"Richard Foote" <richard.foote@tbigpond.nospam.com> wrote in message
news:yUIkc.6619$TT.2282@news-server.bigpond.net.au...
> many have got it so wrong. So I focused on those "experts" that seem to
> publish a lot of "stuff" ...
you mean the quantity of books published is not in direct
proportion to expertise? Now now, next you're gonna tell us that
BCHR is not the most performance gauge...
> No, it's definitely by volume. I showed this in a thread here a while back
> where after a leaf block split, the number of index entries in each block
> varied but the amount of used space sat at the 50% mark in each block.
Great prezzie, Richard. Excellent info. I do particularly like the point
you raise about clustering the table data, not the index! I've been advising
people to load their data in physical sequence of range scan keys for years
and have had tremendous performance improvements from just physically
sorting data in tables where range scans are involved. Now I know precisely
the reason why.
After reading it, I've got a question for you if I may:
Let's assume a situation where we have a root block, three branch blocks
and a bucketload of leaf blocks, like in your slide #22.
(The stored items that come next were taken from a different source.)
First-principles data

Calculations on the decomposition of chemisorbed or physisorbed N2H4 to surface-bound NH2NH and H on N/Ti-terminated TiN(100) with harmonic transition-state theory on rev-vdW-DF2 (remark: this method missed its lab check on barriers) yield a log₁₀ of the forward rate constant kf (s⁻¹) at 200 °C of 6.4, a log₁₀ of the forward rate constant kf (s⁻¹) at 300 °C of 7.4, a log₁₀ of the forward rate constant kf (s⁻¹) at 400 °C of 8.2, a lg(k_rev/s⁻¹) at 300 °C, site-normalised, unit coverages of 8.8 and a log10 of the reaction probability per incident gas molecule at 300 °C of -0.8.
With harmonic transition-state theory on rev-vdW-DF2, we obtain for the reaction TiCpCl3* + Al(CH3)2* → TiCpCl2* + Al(CH3)2Cl* on Al-terminated Al3Ti(110) (remark: this method missed its lab check on barriers; a lower minimum lies just before the saddle; further bonds break past the saddle) a log10 k_fwd (s⁻¹ per site, unit coverages) at 200 °C of 12.0, a log10 k_fwd (s⁻¹ per site, unit coverages) at 300 °C of 11.8 and a log10 k_fwd (s⁻¹ per site, unit coverages) at 400 °C of 11.7.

Computed values

r²SCAN run on orthorhombic ordered HfGa₀.₇₅Al₀.₂₅ in Pmm2, orthorhombic finished: energy of formation = -0.55 eV per atom
r2SCAN+rVV10 run on monoclinic ordered K₁.₅Li₀.₅NpS₃ in C2/m, monoclinic finished: electrons per atom (filled shells, K 3p) = 6.0, band centre from the valence band top (filled shells, K 3p) = -13.21 eV, electrons per atom (filled shells, Np 6d) = 2.3, electrons per atom (filled shells, Np 5f) = 3.9, band centre from the valence band top (filled shells, Np 5f) = -0.69 eV, electrons per atom (filled shells, S 3p) = 4.8
r²SCAN run on Sc5ZrAl3 in P63/mcm finished: nearest neighbours (Sc–Al) = 2.82 Å, nearest neighbours (Sc–Sc) = 3.07 Å, nearest neighbours (Zr–Zr) = 3.07 Å
r²SCAN run on orthorhombic Sc₅WRu₆ in Cmmm, orthorhombic finished: wavelength (dip in reflectance) = 410 nm, reflectance (dip in reflectance) = 48 %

Crystal, Symmetry, System, Method, Formation energy [eV/atom]
Ga₄Ge₃, P4̄m2, -, DFT-r2SCAN, 0.08
InTa₃N₆, C2/m, spin-unpolarized, DFT-r2SCAN, -0.95
MnAl₂Ge₂, P3̄m1, -, DFT-r2SCAN, 0.01
LiAsSe₂, Pc, -, r²SCAN+rVV10, -0.64
niobium dioxyfluoride, Cc, -, DFT-r2SCAN, -3.06
Sc₄B, R3̄m, -, DFT-r2SCAN, -0.21
ordered Sn₀.₂₅Ge₀.₅Si₀.₂₅, C2/c, -, DFT-r2SCAN, 0.08
Mn₂NbSi, Fm3̄m, -, DFT-r2SCAN, -0.23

Assume as well that this index was created on a sequence-generated
column (regular but not necessarily consecutive increase). As such in the
pictorial representation the index leaf blocks would be organised left to
right in increase value of the key.
Now let's look at the physical (in the disk) distribution of this thing.
Presumably the root block and the first branch and a few leaf blocks
would be on consecutive blocks on the disk partition - assuming a raw
disk, an "intelligent" file system might do other things...
Followed by another branch block and more leaf blocks,then another branch
block and more leaf blocks. Correct assumption?
If so, then let's assume that later interspersed insertions of new keys
cause the third block from the left to split. Like you say in your slides,
no problemo: the new block is allocated from index freelist, the initial
block gets "emptied" 50% into the new one and we do not get an increase in
index level. Fine and dandy.
But now consider the physical distribution. Isn't that new block coming
from the freelist? Which might be pointing to a first free block on "the
other side of the disk", so to speak. This block will now LOGICALLY be
between the original third and fourth leaf blocks, but physically very
remote from these two original blocks.
You know where I'm getting at now, don't you? If someone is now doing an
index range scan - which for the sake of example will involve the third,
new fourth and old fourth leaf blocks using the block-to-block link
pointers, wouldn't it involve a heap of I/O wait while the arm got
repositioned to get the new fourth block from "the other side of the disk"?
Wouldn't that be a case for an index rebuild, based purely on physical
distribution rather than hazy "broken b-tree" concepts? What would be
a way of finding out if this was indeed the case, apart from the obvious
system I/O wait queue increasing in this device?
Thanks in advance for any feedback.
--
Cheers
Nuno Souto
wizofoz2k@yahoo.com.au.nospam